## [Task description]
Every line in the listing below that holds the word "ordered" should be returned.

──────── Data provided ────────

Within HSE06, AgGaSe2O8 (C2/m, No. 12) (-3% biaxial strain in the (001) plane) is found to have a calculated band gap E_g of 3.50 eV.
Within PBEsol, Ca2Hg2SiGe (P-6m2, No. 187) is found to have a calculated band gap E_g of 0.00 eV.
Within PBEsol, Ba2TcH7 (Cm, No. 8) (+6.75% shear strain between [001] and [010]) is found to have a calculated band gap E_g of 1.46 eV.
Within LDA, LiHfCu4 (F-43m, No. 216) is found to have a calculated band gap E_g of 0.00 eV.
First-principles data

According to PBE, tetragonal HfNbO4 (I41/amd) (+1.5% (100) biaxial strain) has an energy relative to the unstrained cell of 7.900 meV/atom and a mean in-plane stress, positive in tension of 7.964 GPa.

- CdSb2 (I4_1/amd): r²SCAN+rVV10 cell volume per atom 34.6 A^3/atom
- CuGaO3 (R-3): r²SCAN cell volume per atom 9.6 A^3/atom
- ordered ZnTe0.5S0.5 (Pna2_1): r²SCAN+rVV10 cell volume per atom 23.4 A^3/atom
- CuIr2O5 (P2/m), treated as non-magnetic: r²SCAN cell volume per atom 11.0 A^3/atom
- BaLa3As3S (P63/mmc): r²SCAN cell volume per atom 30.2 A^3/atom
- CCo3Cr3 (Fd-3m): r²SCAN cell volume per atom 11.1 A^3/atom
- PtRh2Se5 (P-1): r²SCAN+rVV10 cell volume per atom 19.2 A^3/atom
- O16Ti3V10 (P1): r²SCAN+U cell volume per atom 10.7 A^3/atom
- BeO (F-43m): r²SCAN cell volume per atom 6.8 A^3/atom [measured: BeO (P63mc): volume 6.90 Å³/atom (diffraction)]
- AgInSe4Zn2 (P3m1): r²SCAN+rVV10 cell volume per atom 22.6 A^3/atom
- BaZnO (I4/mmm): r²SCAN cell volume per atom 19.1 A^3/atom
- NaPbSmO4 (P4122): HSE cell volume per atom 16.1 A^3/atom
- B24Sc2TiZr9 (P6/mmm): r²SCAN cell volume per atom 10.1 A^3/atom
- PdTe2 (Pa-3): r²SCAN cell volume per atom 24.7 A^3/atom [measured: PdTe2 (P-3m1): volume 23.90 Å³/atom (113 K, diffraction)]
- CoKNiSe2 (C222): r²SCAN cell volume per atom 20.8 A^3/atom
- LiZr2S3 (P63/mmc): r²SCAN cell volume per atom 17.7 A^3/atom
- MnP-type PRu: r²SCAN+rVV10 cell volume per atom 13.4 A^3/atom
- NiPSb (Cc): r²SCAN cell volume per atom 18.9 A^3/atom
- In2SbTe5 (P-3m1): r²SCAN+rVV10 cell volume per atom 34.5 A^3/atom
- GeMn5O12 (Cmmm): r²SCAN+U cell volume per atom 9.3 A^3/atom
- Hf11N12 (R-3m): r²SCAN cell volume per atom 12.0 A^3/atom
- Ag3SiZr (P4/m): r²SCAN cell volume per atom 18.5 A^3/atom
- SiTe4 (P-4): r²SCAN cell volume per atom 36.8 A^3/atom
- Mg2NiP2 (Cmmm): r²SCAN+rVV10 cell volume per atom 16.2 A^3/atom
Calculated properties

CdSnS₂ (P4/mmm), neutral Sn-site vacancy (V_Sn), supercell size: 32 atoms, reference: pure elements
functional: HSE06+D3(BJ)
remark: doubtful: it includes the strain energy of another functional's geometry
formation energy: 0.84 eV

RbClF (I4/mmm)
functional: SevenNet-l3i5 (machine-learned potential)
formation energy: -1.85 eV/atom

Cs₂BiF₆(10-10) surface (P-3m1), 5.6 Å thick
functional: PBEsol
remark: doubtful: the average over energy may be far from the value at the Fermi level itself, and can even change the other way
DOS near EF (about ±0.2 eV): 0.562 states/eV per atom

NbW3SSe7 (Pm), neutral Se vacancy (site 2 of 7), 24-atom cell
functional: rVV10
DOS near EF (about ±0.4 eV): 0.446 states/eV per atom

Simulation summary

r2SCAN run on SrMg3Zn12Te16 (space group I-4m2), (100) surface finished: surface energy σ = 0.29 J m⁻²
r2SCAN run on monoclinic Bi3AuO6(110) surface (space group P2/m) finished: surface energy σ = 0.40 J m⁻²
r²SCAN+rVV10 run on CsBiCdTe3 (space group Cmcm) finished: total magnetic moment per atom = 0.00 Bohr magnetons per atom
HSE06 run on Cu2ZnGeTe3S (space group Cm) finished: calculated smallest direct gap = 0.72 eV, crystallographic density D_x = 5.62 g/cc, E_compound − E_competing phases = 43 meV per atom
RPBE run on tetragonal FePd8(301) surface (space group I4/mmm) finished: DFT-RPBE adsorption energy E_ads of H = -0.44 eV
the study of a defect (r²SCAN, against HSE06's band edges) run on YTa3N6 (space group P21/m), interstitial Na finished: defect formation energy at mid-gap under the most favorable growth conditions = 3.78 eV, formation energy of the interstitial with the Fermi level at midgap, referenced to the pure element = 2.71 eV
r2SCAN run on tetragonal TaNb4W4(301) surface (space group I4/mmm) finished: electron work function = 4.66 eV
r²SCAN+rVV10 run on orthorhombic La2ZnO4 (space group Cmce) finished: cell volume per atom = 13.9 Å3/atom
r²SCAN+U run on orthorhombic ZnFeRhO4 (space group Imma) finished: total magnetic moment per atom = 0.00 Bohr magnetons per atom
r2SCAN run on hexagonal Ca4Mg3H14(20-21) surface (space group P-62m) finished: surface energy σ = 0.70 J m⁻²
r2SCAN run on monoclinic V15P64S (space group C2) finished: crystallographic density D_x = 3.43 g/cc, E_compound − E_competing phases = 43 meV per atom, cohesive energy = 4.00 eV atom⁻¹
RPBE run on orthorhombic Sr2Cu3Ge5 (space group Ibam) finished: ΔE_HCOO* (RPBE) = -1.62 eV, E_ads(COOH) − E_ads(HCOO) (RPBE) = 0.838 eV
Calculated properties

With GGA-PBE, we obtain for cesium hexachloroselenate [#225] a volume per atom of 33.7 Å^3/atom. When it is measured, the volume is 30.00 Å³/atom (diffraction).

PBEsol run on ZnGa2SeS3 in Cm finished: formation energy = -0.72 eV per atom
r2SCAN run on ordered Ga0.25Al0.75As0.5P0.25Sb0.25 in Cm finished: formation energy = -0.49 eV per atom
r2SCAN run on Ba3Eu3Ca2Mg4 in I4/mmm (remark: not the ground state) finished: formation energy = -0.02 eV per atom
r2SCAN run on SbInF6 in R-3 finished: formation energy = -2.55 eV per atom
PBEsol run on Ca2La4Hf2ON in I4/mmm finished: formation energy = -0.59 eV per atom
HSE06 run on Hf2SnBiSb2 in Cm finished: formation energy = -0.35 eV per atom
r2SCAN+SOC run on SrPdF6 in Fm-3m finished: formation energy = -2.52 eV per atom
PBEsol run on VPd5Zn in P4/mmm finished: formation energy = -0.25 eV per atom
r2SCAN run on ZrGe5O3 in P31m finished: formation energy = -0.62 eV per atom
PBEsol run on Sc3As2Se in Immm finished: formation energy = -1.56 eV per atom
r2SCAN+rVV10 run on Rb2SnAs2 in Ibam finished: formation energy = -0.55 eV per atom
PBEsol run on Pb2OSe in I-42d finished: formation energy = -0.57 eV per atom
PBEsol run on MgCu2GeTe4 in I-42m finished: formation energy = -0.23 eV per atom
LDA run on Tl2ZrBr6 in R-3 finished: formation energy = -1.44 eV per atom
HSE06 run on ordered Cd0.4Zn0.6S0.6Se0.4 in R3m finished: formation energy = -0.82 eV per atom
r2SCAN+SOC run on La2Ge2S in R-3m finished: formation energy = -1.42 eV per atom
PBEsol run on ordered Cs1.5Na0.5MoO4 in P-3m1 finished: formation energy = -2.14 eV per atom; vs lab value: formation enthalpy -3000 kJ/mol for Cs3Na(MoO4)2 (glaserite type, powder, 298.15 K, solution calorimetry in 2 M HNO3)
LDA run on In2AlBi3 in Cm finished: formation energy = 0.07 eV per atom
LDA run on ordered Cs0.5Rb0.5Cl in P4/mmm finished: formation energy = -2.31 eV per atom
HSE06 run on Cs2TeF4Br2 in I4/mmm finished: formation energy = -2.07 eV per atom
SevenNet-0 (machine-learned potential) run on W3Ge4 in I4/mmm finished: formation energy = 0.01 eV per atom
r2SCAN run on Sc2CoRu2Ir in C2/m finished: formation energy = -0.52 eV per atom
WC run on Ba4SnSiO8 in Pm (remark: doubtful: it includes the strain energy of another functional's geometry) finished: formation energy = -2.59 eV per atom
rSCAN run on Sc2O2Se in P-3m1 (remark: doubtful: it includes the strain energy of another functional's geometry) finished: formation energy = -3.24 eV per atom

Calculated properties

(1 0 0) LaSeCl surface in Pnma, 11.3 Å film by HSE06 => electron affinity χ 4.17 eV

────────

## [Response]
- ordered ZnTe0.5S0.5 (Pna2_1): r²SCAN+rVV10 cell volume per atom 23.4 A^3/atom
r2SCAN run on ordered Ga0.25Al0.75As0.5P0.25Sb0.25 in Cm finished: formation energy = -0.49 eV per atom
HSE06 run on ordered Cd0.4Zn0.6S0.6Se0.4 in R3m finished: formation energy = -0.82 eV per atom
PBEsol run on ordered Cs1.5Na0.5MoO4 in P-3m1 finished: formation energy = -2.14 eV per atom; vs lab value: formation enthalpy -3000 kJ/mol for Cs3Na(MoO4)2 (glaserite type, powder, 298.15 K, solution calorimetry in 2 M HNO3)
LDA run on ordered Cs0.5Rb0.5Cl in P4/mmm finished: formation energy = -2.31 eV per atom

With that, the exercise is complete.